Frank De Felitta’s novel about a family confronting the possibility that their daughter Ivy may be the reincarnated soul of a child killed in a car accident in 1964 was a huge best-seller in the seventies – I vividly remember seeing it being read on buses, and couldn’t look away from one of the most brilliantly terrifying book covers ever designed – and Robert Wise’s 1977 film version remains a fine example of horror conveyed through emotion, circumstances, and atmosphere instead of visual and aural pyrotechnics.
Wise had already proven his flair for slow-burning horror in The Haunting (1963) and procedural sci-fi with The Andromeda Strain (1971), and his background as an editor ensures the strategic shocks really pack an emotional wallop, but he’s essentially building on an already solid core of adult characters forced to watch a child they love be afflicted by awfully traumatic nightmares.
The world of Janice (Marsha Mason) and Bill Templeton (John Beck) is turned upside-down when a creepy bearded man, Elliot Hoover (Anthony Hopkins) trailing them day and night, finally gains entry to their home and posits the ridiculous: that Ivy’s increasingly violent nightmares stem from the ill soul of his dead daughter. Janice’s inability to cope with Ivy’s severe outbursts and his unique ability to calm the girl enables Hoover to earn Janice’s trust, but his increasing protectiveness results in legal action, and a veiled custody trial that pits spiritual beliefs against conventional thinking.

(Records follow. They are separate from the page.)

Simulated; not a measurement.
{"formula": "Ba3YIrO6", "space_group": "R-3c", "property": "Seebeck coefficient against doping and temperature", "of": {"carriers": "holes"}, "method": {"name": "Boltzmann equation at a constant relaxation time, on r²SCAN's bands with spin–orbit coupling", "program": "The DFT code and BoltzTraP2 26.3.1", "known_error": "In our only tests with gaps over 1 eV in r²SCAN, on three oxides and TiCoSb, whose gaps reach 2.2 eV, it fell short of all 14 measured coefficients, typically by a third."}, "notes": ["BoltzTraP2 interpolated the bands from 169 k-points that symmetry leaves distinct, and misses further points near the edges by about 1 meV.", "Each mass is that of one parabolic band with as many holes and the same conductivity or Seebeck coefficient.", "The values without an axis are for grains of all orientations side by side.", "While one sign of carrier conducts, the coefficient depends on how the relaxation time changes with energy, and not on its length. The second set of values has scattering in proportion to the density of states, which in doped crystals missed measurements by more, nearly always falling short, and sometimes had the wrong sign.", "The highest power factor is sought among the dopings of 10¹⁷ to 10²¹ per cm³ that give the coefficient the carriers' own sign, and leave the Fermi level within 0.5 eV of the gap.", "Doping only moves the Fermi level in the static crystal's bands, which is crude at 10²¹ per cm³. Phonon drag and polarons are left out, and whether the crystal can be so doped or so heated isn't calculated.", "The remaining notes are on the crystal's structure and ground state.", "In our tests on compounds of Rh, Ir, Pd, Pt or Au with oxygen or a halogen, the gap in r²SCAN was typically 30 to 50% narrower than HSE06's, which may itself be too wide.", "With spin–orbit coupling a gap in r²SCAN is usually too narrow, so it needn't be nearer the real one than the gap without."], "caution": "Some of these results are doubtful; see the notes after them.", "structure": {"cell": {"a": 10.286, "c": 11.64}, "sites": [["Ba", "18e", 0.3675, 0, 0.25], ["Y", "6a", 0, 0, 0.25], ["Ir", "6b", 0, 0, 0], ["O", "36f", 0.0184, 0.1684, 0.3857]], "relaxed_in": "r²SCAN", "starting_structure": "a guess, made by putting other elements into another crystal's structure, and relaxing or resizing it with learned potentials"}, "values": {"net_doping_per_cm3": [1e+18, 1e+19, 1e+20, 1e+21], "seebeck_coefficient_microvolt_per_K": {"300 K": [761, 562, 363, 160], "600 K": [785, 587, 388, 184], "900 K": [796, 598, 399, 195]}, "seebeck_coefficient_with_scattering_by_density_of_states_microvolt_per_K": {"300 K": [751, 553, 354, 151], "600 K": [782, 584, 385, 181], "900 K": [796, 598, 400, 196]}, "seebeck_coefficient_by_axis_microvolt_per_K": {"a": {"300 K": [758, 560, 361, 157], "600 K": [784, 586, 387, 183], "900 K": [794, 596, 397, 193]}, "c": {"300 K": [766, 567, 368, 165], "600 K": [787, 589, 390, 185], "900 K": [799, 601, 402, 198]}}, "conductivity_over_relaxation_time_1e18_per_ohm_m_s": {"300 K": [0.0025, 0.025, 0.25, 2.3], "600 K": [0.0016, 0.016, 0.16, 1.4], "900 K": [0.0011, 0.011, 0.11, 0.99]}, "conductivity_over_relaxation_time_by_axis_1e18_per_ohm_m_s": {"a": {"300 K": [0.0025, 0.025, 0.25, 2.2], "600 K": [0.0015, 0.015, 0.15, 1.4], "900 K": [0.0011, 0.011, 0.11, 0.97]}, "c": {"300 K": [0.0025, 0.025, 0.25, 2.3], "600 K": [0.0016, 0.016, 0.16, 1.5], "900 K": [0.0012, 0.012, 0.11, 1.0]}}, "fermi_level_below_the_valence_band_top_eV": {"300 K": [-0.19, -0.13, -0.07, 0.0], "600 K": [-0.41, -0.29, -0.17, -0.05], "900 K": [-0.65, -0.47, -0.29, -0.1]}, "conductivity_mass_in_electron_masses": {"300 K": [11, 11, 11, 12], "600 K": [18, 18, 18, 20], "900 K": [26, 26, 26, 28]}, "seebeck_mass_in_electron_masses": {"300 K": [7.9, 7.9, 7.8, 6.7], "600 K": [4.8, 4.8, 4.7, 4.2], "900 K": [3.5, 3.5, 3.4, 3.1]}, "highest_power_factor_over_relaxation_time_1e10_W_per_m_K2_s": {"300 K": 6.1, "600 K": 4.8, "900 K": 3.8}, "doping_at_that_power_factor_per_cm3": {"300 K": 7e+20, "600 K": 8e+20, "900 K": 9e+20}, "seebeck_coefficient_at_that_power_factor_microvolt_per_K": {"300 K": 191, "600 K": 205, "900 K": 205}, "gap_of_these_bands_eV": 2.19}, "ground_state": {"method": "r²SCAN", "program": "dft", "energy_above_hull_meV_per_atom": 0, "magnetic_order": "none"}, "notes_on_the_results": {"notes": ["The holes are so heavy that they may hop rather than move in bands, which the calculation assumes.", "The bands have a gap of 2.19 eV, against a gap of 2.42 eV without spin–orbit coupling.", "Within 0.3 eV of their top, the valence bands have maxima at the zone-boundary point k = (0, 1, 0.5) (one valley) and at the zone-boundary point k = (0, 1, 0.5) (one valley, 0.02 eV lower). Here k is in the reciprocal axes of the conventional cell. Valleys with a barrier of under 15 meV between them count as one."]}, "run_times": {"this_property": ["r²SCAN+SOC single point with band energies, 3 runs (22 atoms, 32 k-points): from 20 s (bands at 19 k-points) to 73 s (bands at 110 k-points) on 16 vCPUs (AMD EPYC), summing to 2.5 min.", "BoltzTraP2, band interpolation and Boltzmann transport (22 atoms, 14 bands, 169 irreducible k-points): 5 s on 4 vCPUs (AMD EPYC).", "BoltzTraP2, band interpolation and search for valleys (22 atoms, 14 bands, 169 irreducible k-points): 2 s on 4 vCPUs (AMD EPYC).", "Together these used 40 vCPU-minutes."]}}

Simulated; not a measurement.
{"material": "amorphous Hf₇₇Al₁₅Zr₈ oxide", "nominal_atomic_percent": {"Al": 5.13, "Hf": 26.32, "O": 65.81, "Zr": 2.74}, "how_its_cells_were_made": "The learned potential PET-MAD-S 1.6 cooled 6 melts of about 99 atoms (starting temperature 3900 to 4500 K) at 87 to 99 K/ps, with its pressure corrected to DFT's, to 45% of their starting temperature, and then to 300 K in a few ps. VASP, in r²SCAN+rVV10 without spin, then relaxed each glass's atoms and volume at 0 K. Springs kept the hot anions from pairing. So fast a quench leaves more disorder than a real glass has, and the composition may really crystallise or unmix.", "cell": "Number 2 of 6. One cell's values scatter about the glass's.", "atoms_in_the_cell": {"Al": 4, "Hf": 26, "O": 64, "Zr": 3}, "structure": {"method": "A learned potential's quench, last relaxed in r²SCAN+rVV10 by our DFT code.", "cubic_cell_side_angstrom": 10.487, "positions_angstrom": {"Al": [[6.92, 9.47, 6.47], [8.31, 1.64, 2.08], [9.8, 9.65, 6.72], [0.53, 1.02, 0.96]], "Hf": [[6.46, 9.18, 0.37], [2.45, 9.27, 6.12], [5.15, 1.21, 5.52], [9.31, 6.98, 2.91], [8.05, 6.44, 6.4], [1.96, 2.02, 7.26], [2.96, 2.98, 10.34], [9.6, 4.26, 8.21], [2.64, 6.75, 10.41], [0.41, 4.56, 4.78], [5.88, 4.0, 6.88], [5.31, 1.77, 2.06], [4.45, 10.3, 8.95], [1.17, 9.77, 9.22], [8.38, 0.69, 9.35], [9.22, 7.64, 9.77], [8.65, 2.02, 6.34], [4.88, 6.64, 5.37], [2.22, 7.01, 3.38], [0.09, 4.33, 1.34], [10.35, 9.93, 3.78], [6.58, 9.41, 3.5], [3.15, 9.83, 2.18], [2.5, 5.44, 7.06], [5.75, 5.93, 2.02], [5.61, 6.49, 9.25]], "O": [[4.99, 2.67, 0.13], [6.17, 8.16, 5.14], [2.4, 3.69, 8.43], [4.28, 6.23, 3.46], [8.52, 9.42, 0.15], [1.99, 5.85, 5.0], [4.52, 2.51, 4.05], [9.06, 6.33, 8.21], [2.83, 1.23, 9.16], [9.39, 4.22, 10.16], [9.94, 9.05, 8.41], [9.81, 0.75, 2.23], [6.9, 5.64, 0.25], [0.57, 8.22, 3.01], [7.81, 1.92, 0.44], [8.39, 8.44, 6.4], [4.78, 8.41, 9.72], [1.0, 7.81, 9.89], [1.08, 2.64, 0.64], [7.62, 5.86, 2.87], [2.99, 8.69, 4.14], [0.57, 8.86, 5.59], [5.82, 4.41, 8.81], [1.12, 3.4, 3.16], [8.21, 0.2, 7.36], [4.56, 10.39, 0.78], [2.92, 7.88, 1.62], [4.76, 0.05, 3.42], [6.08, 8.02, 2.04], [1.96, 4.97, 0.47], [0.48, 5.7, 2.93], [2.85, 9.26, 8.19], [3.25, 1.97, 1.87], [8.96, 3.44, 2.22], [7.17, 7.77, 9.47], [10.34, 0.8, 9.83], [6.88, 0.13, 5.11], [4.19, 4.85, 6.22], [6.78, 2.6, 5.69], [6.05, 3.89, 2.06], [3.43, 6.24, 8.67], [9.31, 6.04, 4.83], [8.1, 4.41, 6.91], [6.5, 5.23, 5.11], [6.92, 0.12, 1.89], [9.27, 3.26, 4.83], [1.89, 3.19, 5.61], [3.03, 0.76, 5.73], [9.58, 6.57, 0.97], [1.69, 10.21, 0.75], [6.12, 6.47, 7.22], [8.03, 2.57, 8.47], [1.0, 0.16, 7.29], [6.4, 0.14, 9.42], [7.09, 2.03, 3.27], [0.51, 5.09, 6.93], [3.32, 7.41, 6.39], [5.29, 10.03, 7.05], [4.48, 5.98, 0.48], [4.66, 2.34, 7.11], [1.68, 0.36, 3.35], [8.58, 8.85, 3.42], [10.4, 2.54, 7.35], [9.64, 0.48, 5.35]], "Zr": [[7.58, 3.93, 3.81], [6.93, 3.69, 10.34], [2.51, 2.17, 3.86]]}}, "density": {"method": "The volume that VASP's r²SCAN+rVV10 gave after the learned potential's quench.", "known_error": "It was 4% from the measured density (root mean square) in 45 oxide glasses and dense films.", "g_per_cm3": 8.71}, "thermal_conductivity": {"method": "Calculated by the harmonic theory of Allen and Feldman, in r²SCAN+rVV10 without spin, by our plane-wave PAW DFT code. That relaxed the cell's atoms again at its volume, to 0.003 eV/Å, and found its force constants by perturbation theory, at 500 eV and Γ. They were interpolated to 4×4×4 wavevectors, with the long-ranged forces of the Born charges. A mode's diffusivity sums its couplings to the others by the heat flux, and we gave that sum's delta function a Gaussian's standard deviation of 1.2 meV, which is four spacings of the lower half of the modes. The modes have Bose–Einstein statistics, and the structure is frozen at every temperature. Anharmonicity, the long free paths of sound waves, any electrons' heat and a film's interfaces are left out.", "known_error": "It usually reads low, and it failed its check on films. For about 55 bulk oxide glasses at room temperature, it gave a median 0.8 of the measured value, and 0.65 to 1.1 for eight in ten. About a quarter of those were measured as diffusivities, which we multiplied by our own heat capacities. For 19 oxide and nitride films the median was 0.8 too, but that range was 0.5 to 1.6, and it predicted the changes between one laboratory's films no better than assuming none. In–Zn and In–Ga–Zn oxides read 0.45 to 0.75, and no oxide of Hf or Zr could be checked. Other temperatures are nearly unchecked, and the cold values can be much lower still, as Si₃N₄'s was at 100 K.", "at_300_k_w_per_m_k": 0.89, "along_x_y_and_z_at_300_k_w_per_m_k": [0.897, 0.87, 0.902], "by_temperature_w_per_m_k": {"100 K": 0.42, "150 K": 0.591, "200 K": 0.723, "250 K": 0.82, "300 K": 0.89, "400 K": 0.977, "500 K": 1.03, "600 K": 1.05}}, "dielectric_response": {"method": "Perturbation theory in r²SCAN+rVV10 by our DFT code, on a shifted 2×2×2 mesh, with the ions' part from the harmonic modes at Γ. One soft mode can dominate that part in a cell.", "known_error": "These weren't themselves checked against measurements. In 356 oxide cells both constants were a median 2% above those of a method in VASP, whose static constant erred by about 25% against measured oxides. That one was 1.6 to 1.8 times too high for five of nine films with much La or Zr, and only 0.4 to 0.6 of the four highest measured constants, those of Nb₂O₅, SrTa₂O₆, LaLuO₃ and a bismuth borate.", "electronic_dielectric_constant": 4.37, "static_dielectric_constant": 22.7, "mean_born_charges_e": {"Al": 3.08, "Hf": 5.06, "O": -2.48, "Zr": 5.04}}, "run_times": ["r²SCAN+rVV10 relaxation, perturbation theory with a field and Allen–Feldman sums in our DFT code (97 atoms): 814 s on 16 vCPUs (AMD EPYC)."]}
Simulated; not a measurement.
{"formula": "Ti2CrIr2AgAl2", "space_group": "P-4m2", "property": "Mössbauer parameters", "of": {"nucleus": "193Ir"}, "method": {"name": "r²SCAN", "program": "our DFT code", "known_error": "In our tests its isomer shifts missed 7 measured ones by 0.12 mm/s on average, of a range of 2.5, but none was in an alloy."}, "notes": ["The parameters are for atoms at rest. They are calculated with harder PAW data than usual. Velocities are for the γ ray of 73 keV. The splitting has the sign of eQVzz, for the ground level's tabulated quadrupole moment Q of +751 mb (Stone, IAEA, INDC(NDS)-0833, 2021). A site's number counts its element's sites in the structure's order.", "The hyperfine field rests on the calculated magnetic order, leaves out its orbital and dipolar parts, which can be as large, and isn't given as a value. It has hardly been tested at this nucleus, and may be several times off.", "The isomer shift is against Ir metal, from the density at the nucleus by a straight line that is fitted to the measured shifts of 7 sites. So few sites make the known error itself unsure, and five of them are complex ions, which we calculated in salts of our own choice. We have compared this nucleus's splitting with measurement in only one oxide, where they agreed.", "Spin–orbit coupling is left out, which can move the gradients at and beside Ir. In our tests it moved some heavy elements' by next to nothing, and Bi's in Bi₂Se₃ by over half.", "The gradients are those of the magnetic state, whose order, uneven filling of the orbitals or slight distortion can give a site a gradient or an asymmetry that the structure's symmetry forbids.", "In our repeats, our DFT code's and VASP's largest splittings of this nucleus differed by over a quarter in 8 of 34 crystals.", "The remaining notes are on the crystal's structure and ground state.", "r²SCAN puts the magnetic metals Cr, Fe and Co too low in energy beside many of their compounds, so one that has been made can seem unstable, most of all where that element is among its competing phases.", "r²SCAN can give a metal moments that are too large, or that the real one lacks, and can choose the wrong order."], "structure": {"cell": {"a": 4.337, "c": 6.172}, "sites": [["Ti", "2g", 0, 0.5, 0.24], ["Cr", "1a", 0, 0, 0], ["Ir", "1b", 0.5, 0.5, 0], ["Ir", "1d", 0, 0, 0.5], ["Ag", "1c", 0.5, 0.5, 0.5], ["Al", "2g", 0, 0.5, 0.7524]], "relaxed_in": "r²SCAN", "starting_structure": "a calculated one from the Open Quantum Materials Database"}, "values": {"sites": {"Ir1": {"isomer_shift_mm_per_s": 1.03, "contact_hyperfine_field_T": null}, "Ir2": {"isomer_shift_mm_per_s": 0.81, "contact_hyperfine_field_T": null}}, "mean_isomer_shift_mm_per_s": 0.92}, "ground_state": {"method": "r²SCAN", "program": "our DFT code", "energy_above_hull_meV_per_atom": 78, "magnetic_order": "ferromagnetic"}, "notes_on_the_results": {"notes": ["At Ir1 the calculation gives a contact hyperfine field of −19.9 T, counted as positive along the crystal's net spin moment.", "At Ir2 the calculation gives a contact hyperfine field of +16.2 T, counted as positive along the crystal's net spin moment.", "By Löwdin's projections, Ir1's d orbitals hold 8.03 electrons, and dxy + dx²−y² − (dxz + dyz)/2 − dz² is −0.11, with z along the axis of Vzz; Ir2's d orbitals hold 8.12 electrons, and dxy + dx²−y² − (dxz + dyz)/2 − dz² is +0.12, with z along the axis of Vzz. These counts move charge from anions to cations, so they compare only between sites with like neighbours, and to about 0.03 electron. A positive imbalance makes Vzz more positive, but uneven p orbitals, which aren't counted, often outweigh it."]}, "run_times": {"this_property": ["Our DFT code, r²SCAN single point with electric field gradients, 2 runs (8 atoms, spin-polarised, 800 eV cutoff): 2.3 min (1,694 k-points) and 4.4 min (3,388 k-points) on 16 vCPUs (AMD EPYC).", "Our DFT code, r²SCAN single point (8 atoms, 720 k-points, spin-polarised): 1.9 min on 4 vCPUs (AMD EPYC).", "Together these used 1.9 vCPU-hours."]}}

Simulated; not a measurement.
{"formula": "Cu2HgSiSe4", "space_group": "Pmn2_1", "property": "point defect", "of": {"defect": "Al on Si's site"}, "method": {"name": "HSE06 supercell at one k-point, with the atoms held where r²SCAN left them after a search in PBEsol, and corrected for its size", "program": "VASP 6.6.1, with our DFT code for the band gap and the permittivities, and pydefect 0.10.1 for the correction", "known_error": "Only two deep acceptors' levels were checked, which were 0.06 and 0.13 eV deeper than measured."}, "notes": ["Only the nearest neighbours are listed, so longer bonds may be left out.", "The remaining notes are on the crystal's structure and ground state.", "The ground state's two gaps alone don't show whether spin–orbit coupling has inverted the bands.", "r²SCAN puts Cu's and Ag's filled d levels too high, so such a compound's gap is typically 0.6 to 1.1 eV too narrow, and can close."], "caution": "Some of these results are doubtful; see the notes after them.", "values": {"host_band_gap_eV": 1.05}, "structure": {"cell": {"a": 8.035, "b": 6.81, "c": 6.589}, "sites": [["Cu", "4b", 0.2517, 0.1738, 0], ["Hg", "2a", 0, 0.6493, 0.002], ["Si", "2a", 0, 0.3214, 0.4939], ["Se", "2a", 0, 0.2886, 0.8426], ["Se", "2a", 0, 0.6492, 0.4066], ["Se", "4b", 0.2268, 0.1574, 0.3642]], "relaxed_in": "r²SCAN", "starting_structure": "a calculated one from the Materials Project"}, "ground_state": {"method": "r²SCAN", "program": "our DFT code", "energy_above_hull_meV_per_atom": 0, "magnetic_order": "none"}, "notes_on_the_results": {"notes": ["Charges from +1 to −1 were calculated, in a supercell of 48 atoms whose images lie 9.5 Å apart. There, at one mean-value k-point, away from Γ, VASP relaxed six defect structures with PBEsol, and then, with r²SCAN, the best at each charge that the defect held. A relaxation stops, often at its first step in the second functional, once it is predicted to gain under 4 meV more in the first or 8 meV in the second, and that gain is counted. One that runs out of steps may have up to 50 meV left. The size correction (after Kumagai and Oba) uses a static permittivity of 11.8 to 17.4 by axis, from our DFT code's perturbation theory with r²SCAN. That functional gives this crystal a direct gap of only 0.30 eV, so the permittivity is a rough one, from a coarse k-mesh that avoids the points of high symmetry.", "VASP then ran HSE06 on two of the defect's structures and on the perfect cell, with the atoms held. Those are the states that were stable in r²SCAN or might become so, and the hybrid hasn't tested any other charge. The valence-band top is the perfect cell's highest level, moved by r²SCAN's step from its k-point to the true top, and the gap of 1.0 eV is HSE06's by our DFT code. These values leave out spin–orbit coupling, which narrows the ground state's gap by 0.02 eV.", "A carrier is widely spread in the hybrid. In so small a cell its exchange with itself and the size correction then make its level too deep, so that isn't settled. In our tests such acceptors came out 0.15 to 0.35 eV deeper than measured.", "As the Fermi level rises through the gap, the defect's charge goes from 0 to −1. (0/−1) isn't settled, and came out 0.10 eV above the valence-band top and 0.95 eV below the conduction-band bottom. No positive state was found to be stable in the gap.", "Counting from the valence-band top, the study from r²SCAN's energies, in the same gap, has (0/−1) shallow, about 0.037 eV from the valence-band top by a hydrogen-like model.", "At a charge of −1, it has 4 Se at 2.38 Å, where Si had 4 Se at 2.30 Å. At a charge of 0, with one unpaired electron, it has 4 Se at 2.38 Å, where Si had 4 Se at 2.30 Å.", "At a charge of 0 a carrier has a wide orbital, which in so small a cell gains up to 0.12 eV too much by exchange with itself, so it may be bound that much less."]}, "run_times": {"this_property": ["Our DFT code, HSE06 single point with band energies (16 atoms, 54 k-points, bands at 1 k-point): 3.5 min on 16 vCPUs (AMD EPYC).", "Our DFT code, r²SCAN single point with band energies (16 atoms, 54 k-points, bands at 4 k-points): 27 s on 4 vCPUs (AMD EPYC).", "Our DFT code, r²SCAN DFPT permittivity and Born charges with their ground state (16 atoms, 36 k-points): 6.0 min on 16 vCPUs (AMD EPYC).", "Our DFT code, r²SCAN DFPT Γ-point phonons with their ground state (16 atoms, 36 k-points): 62 min on 16 vCPUs (AMD EPYC).", "pydefect, finite-size charge corrections, 6 runs: 2 to 3 s each on 4 vCPUs, summing to 14 s.", "Its runs, timed or not, include those on the perfect crystal, and the semilocal search for the defect's structures."]}}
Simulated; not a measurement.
{"formula": "C15H18N4O3", "space_group": "P2_1", "property": "orbital make-up of the electronic states", "method": {"name": "r²SCAN+rVV10, with Löwdin's projections of the states", "program": "our DFT code", "known_error": "In our tests on 61 crystals, our DFT code and VASP agreed within 0.05 eV on a centre and 1 point on a share nine times in ten, but another choice of orbitals often changes a share by 10 to 60% of itself, and typically moves a centre by 0.1 eV, or by 0.3 for an early metal's d and 0.7 for a metal's p."}, "notes": ["Our DFT code projects the states on free atoms' orbitals, made orthogonal by Löwdin's method, and our own script averages over energy, so counts and shares are approximate.", "A shell's centre is the mean energy of the middle 80% of its filled states, over all its element's atoms, and its marks are the means around their 10% and 90% points. Its count includes its share of the bonds, so a formally empty shell has one too.", "What a shell has below the lowest energy that is counted, as in the 2s bands of N, O and F, is left out, so its count can be short.", "Energies are from the valence-band top, and states are counted down to −12 eV. A shell may have gaps between its marks, so its centre is a mean and needn't be a level. Weight in a distant band can pull a mark far out, and the centre too.", "The shares of the highest filled and the lowest empty state are means over any states that are degenerate with them. Those within 0.3 eV can differ, since a flatter band nearby can outweigh that state.", "The rest of the states lies in shells that aren't named, such as most elements' outer s, or in no orbital, as between the atoms.", "The remaining notes are on the crystal's structure and ground state.", "In a crystal of molecules, the gap in r²SCAN+rVV10 was typically 35 to 45% narrower than by G₀W₀ in our tests."], "structure": {"cell": {"a": 7.496, "b": 9.212, "c": 10.155, "beta": 95.72}, "sites": [["C", "2a", 0.0058, 0, 0.0659], ["C", "2a", 0.049, 0.0584, 0.1914], ["C", "2a", 0.0607, 0.6642, 0.7595], ["C", "2a", 0.1426, 0.5504, 0.0137], ["C", "2a", 0.1815, 0.4999, 0.1542], ["C", "2a", 0.2115, 0.7121, 0.8396], ["C", "2a", 0.2396, 0.6296, 0.2405], ["C", "2a", 0.2522, 0.6583, 0.9685], ["C", "2a", 0.272, 0.083, 0.3747], ["C", "2a", 0.2511, 0.1897, 0.8872], ["C", "2a", 0.3024, 0.8642, 0.6671], ["C", "2a", 0.3005, 0.2915, 0.778], ["C", "2a", 0.4129, 0.7166, 0.0528], ["C", "2a", 0.4118, 0.1509, 0.9862], ["C", "2a", 0.4664, 0.238, 0.7164], ["H", "2a", 0.0287, 0.7092, 0.6618], ["H", "2a", 0.0634, 0.4488, 0.1887], ["H", "2a", 0.0935, 0.9189, 0.0293], ["H", "2a", 0.133, 0.7111, 0.2366], ["H", "2a", 0.1435, 0.2392, 0.9361], ["H", "2a", 0.1812, 0.0791, 0.4524], ["H", "2a", 0.1751, 0.9218, 0.6465], ["H", "2a", 0.1962, 0.0915, 0.8386], ["H", "2a", 0.2724, 0.5992, 0.3433], ["H", "2a", 0.2888, 0.4182, 0.1628], ["H", "2a", 0.2992, 0.1964, 0.3518], ["H", "2a", 0.3099, 0.7743, 0.5975], ["H", "2a", 0.327, 0.4014, 0.8179], ["H", "2a", 0.3965, 0.0283, 0.409], ["H", "2a", 0.4126, 0.9389, 0.6566], ["H", "2a", 0.3926, 0.1868, 0.0861], ["H", "2a", 0.4176, 0.8342, 0.037], ["H", "2a", 0.4289, 0.0333, 0.9897], ["O", "2a", 0.2006, 0.0065, 0.259], ["O", "2a", 0.326, 0.8146, 0.8009], ["O", "2a", 0.4725, 0.2357, 0.5959], ["N", "2a", 0.1286, 0.4423, 0.4893], ["N", "2a", 0.1451, 0.2948, 0.6786], ["N", "2a", 0.1496, 0.3737, 0.5825], ["N", "2a", 0.401, 0.6911, 0.1945]], "relaxed_in": "r²SCAN+rVV10", "starting_structure": "a measured one from the Crystallography Open Database"}, "values": {"filled_shells": {"C 2p": {"electrons_per_atom": 2.8, "centre_eV": -5.5, "lower_mark_eV": -9.5, "upper_mark_eV": -1.9}, "H 1s": {"electrons_per_atom": 0.7, "centre_eV": -5.61, "lower_mark_eV": -10.0, "upper_mark_eV": -2.6}, "O 2p": {"electrons_per_atom": 4.3, "centre_eV": -4.17, "lower_mark_eV": -7.9, "upper_mark_eV": -0.8}, "N 2p": {"electrons_per_atom": 3.1, "centre_eV": -5.41, "lower_mark_eV": -9.4, "upper_mark_eV": -1.1}}, "shares_within_0.3_eV_of_the_valence_band_top_percent": {"C 2p": 65, "O 2p": 25, "H 1s": 5, "N 2p": 4, "the rest": 2}, "shares_within_0.3_eV_of_the_conduction_band_bottom_percent": {"N 2p": 78, "C 2p": 8, "H 1s": 3, "O 2p": 1, "the rest": 11}, "shares_of_the_highest_filled_state_percent": {"C 2p": 64, "O 2p": 25, "H 1s": 5, "N 2p": 4, "the rest": 2}, "shares_of_the_lowest_empty_state_percent": {"N 2p": 78, "C 2p": 7, "H 1s": 4, "the rest": 11}}, "ground_state": {"method": "r²SCAN+rVV10", "program": "our DFT code", "energy_above_hull_meV_per_atom": 256, "magnetic_order": "none"}, "run_times": {"this_property": ["Our DFT code, r²SCAN+rVV10 single point with density of states (80 atoms, 36 k-points, 288-point k-mesh for the density of states): 6.8 min on 16 vCPUs (Intel Xeon)."]}}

The early moments of the trial are jarring and seem more improbable than De Felitta’s plot – Hoover’s defense includes putting the very existence of reincarnation on trial – but once we move towards a court-mandated hypnotism test, things get emotionally gritty.
There are some striking similarities between Audrey Rose and Poltergeist (1982): like Wise, Tobe Hooper / Steven Spielberg emphasized in visuals and story a mother’s unbearable pain in trying to comprehend, console, and ultimately bring back her daughter to the safety of a once-loving family, but the fate of Ivy / Audrey Rose is more ambiguous in this round.
Poltergeist Medium Tangina is essentially Elliot Hoover, and the battle against poltergeists is an embellishment of the Templetons and Hoover trying to bring the right daughter back to reality, except there is no right soul; there’s just a confused entity, and what materializes in the finale is brilliantly dramatized through performances from Mason, and Susan Swift, an underrated child actress whose unusual eyes and infantile smile make Ivy quite eerie.
Wise also stages select shocks with incredible precision, choreographing edits to slowly destabilize audiences, maintain a sense of unease, and with a simple edit, cut to a shot that’s the equivalent of a shrill scream. Ivy’s hallway stroll is jarring, a weirdly lit panel of rain-soaked glass is especially terrifying when Ivy has another fit, and the finale is augmented by a great combination of widescreen composition, performance, and Michael Small very creepy score (which is happily isolated in a separate stereo music track).
Twilight Time’s limited Blu-ray sports a sharp HD transfer that captures the heavy film grain Wise apparently desired to give the film a docu-drama veneer, but there are shots whose grain level gets rather prickly. Audrey Rose never looked great on TV nor DVD, and the HD transfer arguably proves the grain level was always high – it just never looked so severe in SD.
Robert Wise would follow-up with Star Trek: The Motion Picture (1979), whose budgetary infamy and poor scripting seemingly stalled his career. His last films were Rooftops (1989) and the TV movie A Storm in Summer (2000).
Frank De Felitta’s career includes writing several teleplays during the 1950s, and directing several TV movies: Trapped (1973), The Two Worlds of Jenny Loag (1979), the cult favourite Dark Night of the Scarecrow (1981), and Killer in the Mirror (1986). In addition to directing the feature film Scissors (1991), De Felitta also wrote the cult films Z.P.G. (1972), The Savage is Loose (1974), and the brutal The Entity (1981), based on his novel.
Susan Swift appeared in a handful of TV shows and feature films, ultimately retiring from movies after Halloween: The Curse of Michael Myers (1995).